By this point, I felt burned out to death. I’d put a lot of effort into this only to realize in the end that it wasn’t viable with the technlogy stack I chose. Shortly after, I learned of the existence of another project attempting to solve this project: Cryb. Cryb is an open-source project that solved the problem in the same way Rabbit originally did: virtual machines.

I took a look at their source code, and it piqued my interest to say the least. I viewed it as quite the technical revolution, when in truth, I was the one who was still stuck in the past. Their architecture consisted of multiple backend services that handled different tasks: a user-facing API & WebSocket server, a service that deployed VMs, etc.

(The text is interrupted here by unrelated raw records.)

First-principles data

According to r2SCAN, the (100) surface plane of tetragonal BaAu3Ge in P4/nmm, #129 (BaAuGe-terminated, with 2 Au beneath and, on the other side, terminated by 2 Au, with BaAuGe beneath) has a mean surface energy γ of 0.64 J/m2 and a directionally averaged mean tensile surface stress f of 0.9 N/m.

At the r2SCAN level, the (001) surface plane of tetragonal Sr2AuAl7 in P4mm, #99 (Al-terminated, with 2 Al and Au beneath and, on the other side, Sr-terminated, with Al beneath) shows a mean surface energy γ of 1.13 J/m2 and a directionally averaged mean tensile surface stress f of 0.1 N/m.

At the r2SCAN level, the (110) surface plane of orthorhombic SrZn2 in Imma, #74 (Sr-terminated, with Zn beneath and, on the other side, Zn-terminated, with Zn beneath) shows a mean surface energy γ of 0.86 J/m2 and a directionally averaged mean tensile surface stress f of 0.2 N/m.

According to r2SCAN, the (100) surface of Sc3Pt2Au in P4/mmm (ending in Pt2Au over 3 Sc and, on the other side, ending in 3 Sc over Pt2Au) has a mean surface energy γ of 1.74 J/m2 and a directionally averaged mean tensile surface stress f of 0.8 N/m.

At the r2SCAN level, the (01-12) surface plane of rhombohedral SmAu3Al7 in R-3c, #167 (Au-terminated, with Al beneath and, on the other side, Al-terminated, with Al and AuAl beneath) shows a mean surface energy γ of 1.37 J/m2 and a directionally averaged mean tensile surface stress f of 1.1 N/m.

At the r2SCAN+rVV10 level, the (210) surface plane of cubic Cd7ZnTe8 in F-43m, #216 (terminated by half a layer of Cd, with Te beneath) shows a mean surface energy γ of 0.57 J/m2, an offset of occupied surface levels above the VB edge of 0.71 eV and a directionally averaged mean tensile surface stress f of 0.2 N/m.

At the r2SCAN level, the (100) surface of AlCr2Se4 in Fd-3m (ending in Cr2Se4 over Al and, on the other side, ending in Al over Cr2Se4) shows a mean surface energy γ of 0.62 J/m2 and a directionally averaged mean tensile surface stress f of 1.7 N/m.

According to r2SCAN, the (110) surface plane of cubic Mn23C6 in Fm-3m, #225 (terminated by 5 Mn, with 2 C beneath and, on the other side, Mn9C2-terminated, with 5 Mn and C beneath) has a mean surface energy γ of 1.92 J/m2 and a directionally averaged mean tensile surface stress f of 0.7 N/m.

According to r2SCAN, the (100) surface plane of Co2CrGa Heusler alloy (terminated by 2 Co, with CrGa beneath and, on the other side, CrGa-terminated, with 2 Co beneath) has a mean surface energy γ of 2.53 J/m2 and a directionally averaged mean tensile surface stress f of 1.7 N/m.

According to r2SCAN, the (0001) surface plane of hexagonal ThNiIn in P-62m, #189 (Th3Ni-terminated, with Ni2In3 beneath and, on the other side, Ni2In3-terminated, with Th3Ni beneath) has a mean surface energy γ of 1.55 J/m2 and a directionally averaged mean tensile surface stress f of 2.2 N/m.

According to r2SCAN, the (010) surface plane of orthorhombic CaHfO3 (O-terminated, with Hf beneath and, on the other side, CaO-terminated, with O beneath) has a mean surface energy γ of 1.38 J/m2, an offset of occupied surface levels above the VB edge of 0.72 eV, an unoccupied surface-state position below the conduction band edge of 0.88 eV and a directionally averaged mean tensile surface stress f of 0.4 N/m.

According to r2SCAN, the (001) surface plane of tetragonal Hf2Pd2InSb in I-42d, #122 (terminated by 2 Pd, with Hf2InSb beneath and, on the other side, Hf2InSb-terminated, with 2 Pd beneath) has a mean surface energy γ of 1.79 J/m2 and a directionally averaged mean tensile surface stress f of 1.9 N/m.

According to r2SCAN, the (100) surface plane of cubic V6CoGa in Pm-3, #200 (terminated by half a layer of V, with V2Co beneath and, on the other side, terminated by half a layer of V, with V2Ga beneath) has a mean surface energy γ of 2.77 J/m2 and a directionally averaged mean tensile surface stress f of 2.7 N/m.

According to r2SCAN, the (101) surface plane of tetragonal Hf2Co2Ir2GaAl in P-4m2, #115 (terminated by half a layer of Co, with GaAl beneath and, on the other side, terminated by half a layer of Co, with 2 Hf beneath) has a mean surface energy γ of 2.32 J/m2 and a directionally averaged mean tensile surface stress f of 1.8 N/m.

At the r2SCAN level, the (01-11) surface plane of trigonal Sr3RhTi2O9 in P-3m1, #164 (RhTi2O6-terminated, with Sr3O3 beneath and, on the other side, Sr3O3-terminated, with RhTi2O6 beneath) shows a mean surface energy γ of 1.27 J/m2 and a directionally averaged mean tensile surface stress f of 2.1 N/m.

At the r2SCAN level, the (130) surface plane of orthorhombic Rh8Zn5B4 in Cmmm, #65 (Zn-terminated, with Rh beneath and, on the other side, Zn-terminated, with B beneath) shows a mean surface energy γ of 1.88 J/m2 and a directionally averaged mean tensile surface stress f of 1.5 N/m.

At the r2SCAN+rVV10 level, the (101) surface plane of tetragonal DyScSb in P4/nmm, #129 (Dy-terminated, with Dy beneath and, on the other side, Sc-terminated, with Sb beneath) shows a mean surface energy γ of 1.49 J/m2 and a directionally averaged mean tensile surface stress f of 0.8 N/m.

At the r2SCAN level, the (111) surface plane of antiperovskite Yb3SnO (O-terminated, with Yb3Sn beneath and, on the other side, Yb3Sn-terminated, with O beneath) shows a mean surface energy γ of 1.16 J/m2 and a directionally averaged mean tensile surface stress f of 0.3 N/m.

According to r2SCAN, the (0001) surface plane of hexagonal LaRu3Si2 in P6/mmm, #191 (terminated by 3 Ru, with LaSi2 beneath and, on the other side, LaSi2-terminated, with 3 Ru beneath) has a mean surface energy γ of 2.40 J/m2 and a directionally averaged mean tensile surface stress f of 2.9 N/m.

According to r2SCAN, the (100) surface of Zr2Co6B in Fm-3m (ending in half a plane of Co over 2 Zr and, on the other side, ending in half a plane of Co over Co4B) has a mean surface energy γ of 2.59 J/m2 and a directionally averaged mean tensile surface stress f of 1.9 N/m.

According to r2SCAN, the (10-11) surface plane of alpha-AlAsO4 (terminated by half a layer of Al, with AlO beneath) has a mean surface energy γ of 1.08 J/m2, an offset of occupied surface levels above the VB edge of 1.48 eV, an unoccupied surface-state position below the conduction band edge of 0.17 eV and a directionally averaged mean tensile surface stress f of 0.7 N/m.

According to r2SCAN+rVV10, the (101) surface plane of orthorhombic Sr11InSb9 in Iba2, #45 (Sr-terminated, with half a layer of Sb and Sb beneath and, on the other side, terminated by half a layer of Sb, with Sr, In, Sb, Sb, Sr, Sr, SrSb, Sr, 2 Sr, SrSb, Sb, Sr, Sr, Sb, Sb, 2 Sb and Sr beneath) has a mean surface energy γ of 0.84 J/m2 and a directionally averaged mean tensile surface stress f of 0.5 N/m.

At the r2SCAN level, the (10-11) surface plane of rhombohedral Zr2VMo3 in R-3m, #166 (VMo2-terminated, with Zr beneath and, on the other side, Zr-terminated, with Mo beneath) shows a mean surface energy γ of 2.75 J/m2 and a directionally averaged mean tensile surface stress f of 2.2 N/m.

At the r2SCAN level, the (111) surface of MoZn6 in Fm-3m (ending in 3 Zn over MoZn3 and, on the other side, ending in MoZn3 over 3 Zn) shows a mean surface energy γ of 1.27 J/m2 and a directionally averaged mean tensile surface stress f of 0.9 N/m.

According to r2SCAN, the (101) surface plane of chalcopyrite ZnSnN2 (terminated by half a layer of Zn, with N and Zn beneath and, on the other side, terminated by half a layer of Zn, with N and Sn beneath) has a mean surface energy γ of 2.11 J/m2 and a directionally averaged mean tensile surface stress f of -0.4 N/m.

According to r2SCAN, the (11-1) surface plane of monoclinic Be2Sn2AsP3 in C2, #5 (P-terminated, with Be beneath and, on the other side, P-terminated, with BeSn beneath) has a mean surface energy γ of 0.96 J/m2, an unoccupied surface-state position below the conduction band edge of 0.49 eV and a directionally averaged mean tensile surface stress f of 0.5 N/m.

According to r2SCAN, the (0001) surface plane of hexagonal ErAgPb in P-62m, #189 (Ag3Pb2-terminated, with Er3Pb beneath and, on the other side, Er3Pb-terminated, with Ag3Pb2 beneath) has a mean surface energy γ of 1.23 J/m2 and a directionally averaged mean tensile surface stress f of 1.5 N/m.

According to r2SCAN, the (011) surface plane of YbBCO (Ba2YbCu3O7) (terminated by half a layer of Ba, with Cu beneath and, on the other side, terminated by half a layer of Ba, with O beneath) has a mean surface energy γ of 1.13 J/m2 and a directionally averaged mean tensile surface stress f of 1.7 N/m.

According to r2SCAN, the (100) surface plane of orthorhombic La2NiIrZn4 in Amm2, #38 (Zn-terminated, with LaNi beneath and, on the other side, Zn-terminated, with LaIr beneath) has a mean surface energy γ of 1.14 J/m2 and a directionally averaged mean tensile surface stress f of 0.7 N/m.

At the r2SCAN level, the (110) surface plane of orthorhombic Hf2AlSi2 in Immm, #71 (Al-terminated, with Si beneath and, on the other side, Si-terminated, with 2 Hf beneath) shows a mean surface energy γ of 1.50 J/m2 and a directionally averaged mean tensile surface stress f of 2.0 N/m.

At the r2SCAN level, the (100) surface plane of tetragonal CaAuGa6 in P4/mmm, #123 (terminated by 4 Ga, with CaAuGa2 beneath and, on the other side, CaAuGa2-terminated, with 4 Ga beneath) shows a mean surface energy γ of 0.72 J/m2 and a directionally averaged mean tensile surface stress f of 2.5 N/m.

According to r2SCAN, the (100) surface plane of monoclinic NiTi4S8 in C2/m, #12 (terminated by 2 S, with Ti beneath and, on the other side, S-terminated, with S and NiTi2 beneath) has a mean surface energy γ of 0.40 J/m2 and a directionally averaged mean tensile surface stress f of -0.2 N/m.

Their web app was built with Nuxt & Vue 2, and this was my first time ever seriously considering a frontend framework in a project. I fell in love with this modern architecture that I had never seen before, and it reignited my desire to continue my own project & the search for a cheap and effective solution.

This time I wanted to do it differently, I wanted to do it like another watch together platform Metastream by Samuel Maddock, but I wanted to do it better.

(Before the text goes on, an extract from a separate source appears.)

Computed values

Within DFT-LDA, CsRb3Mg4Bi4 [I4mm] (remark: doubtful: it includes the strain energy of another functional's geometry) is found to have an energy of mixing from CsMgBi and RbMgBi in the P4/nmm structure of 2.211 meV/atom.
DFT results

Within r²SCANh, Li<sub>2</sub>AgAuS<sub>2</sub> (C2/m, no. 12) is found to have a static dielectric constant of 18.
RaAu<sub>2</sub>SnS<sub>4</sub> (I222, no. 23) was studied in DFT (r2SCAN), where its volume equals 28 Å³/atom.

Basically the way Metastream works is: You open the web app, install an extension, then the app can embed websites inside itself and it injects code to those sites to detect video players on them. It would keep the video players of every user in the room in sync. However, Metastream was somewhat rough to use. I believe it was not actively maintained anymore, and it was riddled with desync issues. It still felt like a proof-of-concept, but I knew Samuel’s fantastic idea could go much further.

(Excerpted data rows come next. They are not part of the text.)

{"compound": "Mn2VO4", "space_group": "Cm", "method": "r²SCAN+U", "net spin moment [μB/atom]": 0.9}
{"compound": "tetragonal NaTlTe2", "space_group": "I-42d", "method": "r²SCAN+rVV10", "average volume per atom [Å³ per atom]": 39}
{"compound": "orthorhombic HgIBr", "space_group": "Pnma", "method": "rev-vdW-DF2", "net spin moment [μB/atom]": 0.0}
{"compound": "cubic Li4MnH6", "space_group": "Im-3m", "method": "r2SCAN", "crystallographic density Dx [g cm⁻³]": 1.48, "formation energy with respect to competing phases [meV atom⁻¹]": 43, "E_coh [eV per atom]": 2.46}
{"compound": "tetragonal Tl2AuSbSe4", "space_group": "I-42m", "method": "r²SCAN+rVV10", "crystallographic density Dx [g cm⁻³]": 7.91, "formation energy with respect to competing phases [meV atom⁻¹]": 120, "E_coh [eV per atom]": 2.96}
{"compound": "monoclinic KNaAu2O4", "space_group": "P2/m", "method": "r²SCAN+rVV10", "bulk modulus [GPa]": 68}
{"compound": "monoclinic RbCr3As3", "space_group": "P2_1/m", "method": "r²SCAN+rVV10", "maximum local magnetic moment [μ_B]": 2.57, "saturation magnetization [T]": 0.17, "magnitude of the spin polarisation P at the Fermi energy [%]": 70, "energy gain of the FM state over the most stable alternative spin configuration [meV per magnetic atom]": -149}
{"compound": "orthorhombic Li10Tl2S7", "space_group": "Pmm2", "method": "r²SCAN+rVV10", "ΔEf [eV per atom]": -1.2}
{"compound": "LuAuSn", "space_group": "F-43m", "experimental value": "volume 23.58 Å³/atom (diffraction)", "method": "r²SCAN+rVV10", "average volume per atom [Å³ per atom]": 24}
{"compound": "hexagonal LiGaGe", "space_group": "P6_3mc", "method": "PBE", "net spin moment [μB/atom]": 0.0}
{"compound": "tetragonal NaMnO2", "space_group": "P4/mmm", "experimental value": "NaMnO2 (C2/m): volume 10.70 Å³/atom (diffraction)", "method": "r²SCAN+U", "average volume per atom [Å³ per atom]": 11}
{"compound": "monoclinic Rb2KAgF6", "space_group": "P2_1/c", "method": "r2SCAN", "average volume per atom [Å³ per atom]": 18}
{"compound": "Y2GeI2", "space_group": "R-3m", "method": "rev-vdW-DF2", "net spin moment [μB/atom]": 0.0}
{"compound": "rhombohedral AgSbF6", "space_group": "R-3", "method": "r²SCAN+rVV10", "ΔEf [eV per atom]": -2.2}
{"compound": "orthorhombic FeOF", "space_group": "Pmmn", "method": "r²SCAN+rVV10", "ΔEf [eV per atom]": -2.1}
{"compound": "orthoferrite YbFeO3", "experimental value": "density 8.35 g/cm³ (orthorhombic)", "method": "r²SCAN+U", "crystallographic density Dx [g cm⁻³]": 8.33, "formation energy with respect to competing phases [meV atom⁻¹]": 16}
{"compound": "W2Mo2N3F9", "space_group": "P1", "method": "r²SCAN+U", "maximum local magnetic moment [μ_B]": 1.36, "saturation magnetization [T]": 0.00, "energy gain of the FM state over the most stable alternative spin configuration [meV per magnetic atom]": -8}
{"compound": "trigonal TlAu3S2", "space_group": "P-3m1", "method": "r2SCAN", "crystallographic density Dx [g cm⁻³]": 9.12, "formation energy with respect to competing phases [meV atom⁻¹]": 74, "E_coh [eV per atom]": 3.23}
{"compound": "orthorhombic BaZnF4", "space_group": "Cmc2_1", "method": "PBE", "crystallographic density Dx [g cm⁻³]": 4.92, "formation energy with respect to competing phases [meV atom⁻¹]": -7, "E_coh [eV per atom]": 4.37}
{"compound": "orthorhombic GdMnFe", "space_group": "Imma", "method": "r2SCAN", "net spin moment [μB/atom]": 0.7}
{"compound": "monoclinic KNa4BiO5", "space_group": "C2/m", "method": "r²SCAN+rVV10", "average volume per atom [Å³ per atom]": 15}
{"compound": "tetragonal Li5OCl3", "space_group": "P4/mmm", "method": "r2SCAN", "ΔEf [eV per atom]": -2.0}
{"compound": "cubic AlAcO3", "space_group": "Pm-3m", "method": "r2SCAN", "crystallographic density Dx [g cm⁻³]": 8.70, "formation energy with respect to competing phases [meV atom⁻¹]": -112, "E_coh [eV per atom]": 6.72}
{"compound": "rhombohedral YSn2IF6", "space_group": "R-3m", "method": "HSE06", "calculated VBM–CBM gap [eV]": 3.4}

I learned from my previous attempt, so first, I wanted to build the extension as that was the fragile part that decided if this approach would work or not.

I wrote a barebones browser extension with TypeScript

I started my work by building on top of the synchronization, I included timestamps in every request and calculated the latency to make sure the video player was always at the right time. I also made sure the player could not be paused or played by accident. The state of your local video player was always kept identical to what was expected, considering all the gimmicks of managing a third-party video player across browser frames.

I ran periodic checks to see if there was a minimum desync of around 300ms to ensure the video player did not go out of sync for whatever reason. If I ensured the sync beyond this value, it would become an unsmooth experience, getting synced every time you drop 50 ms behind.

There is one thing I never did get around to implementing though, browsers do not play a video immediately when you ask it to, there’s a bit of a delay, so I would like to calculate an average of that delay and use it in my calculations in the future.

No matter what I did, I could not beat that 300ms of desync, and was unable to achieve a pixel perfect sync. There’s also the issue of what happens when a user is buffering. So, I decided to tackle the Rabbit method.

I recreated the frontend with pure Vue (without Nuxt) and the backed in TypeScript (originally in JavaScript), then I was left with the elephant in the room, virtual machines.

I built a “master server” in TypeScript that was in charge of deploying VMs, and I allowed communication between it and the API through a simple WebSocket interface.

The master server employed Kubernetes to deploy VMs, it created pods hosting an Alpine Linux docker image with Firefox preinstalled.

I created a streaming gateway (Chakra) using Golang, what it would do is receive requests from VMs to create a streams, and create corresponding streams for them. The communication between VMs and Chakra used a simple REST API.

The way it worked was: it setup an RTP server for each stream that would receive video and audio data, and when a viewer wanted to connect, it would create a new WebRTC peer that forwarded the RTP data to the viewer.

A room would utilize ffmpeg to create a video stream, it also ran a simple Node.js WebSocket server that allowed the VM to be remotely controlled using the fantastic Linux tool xdotool.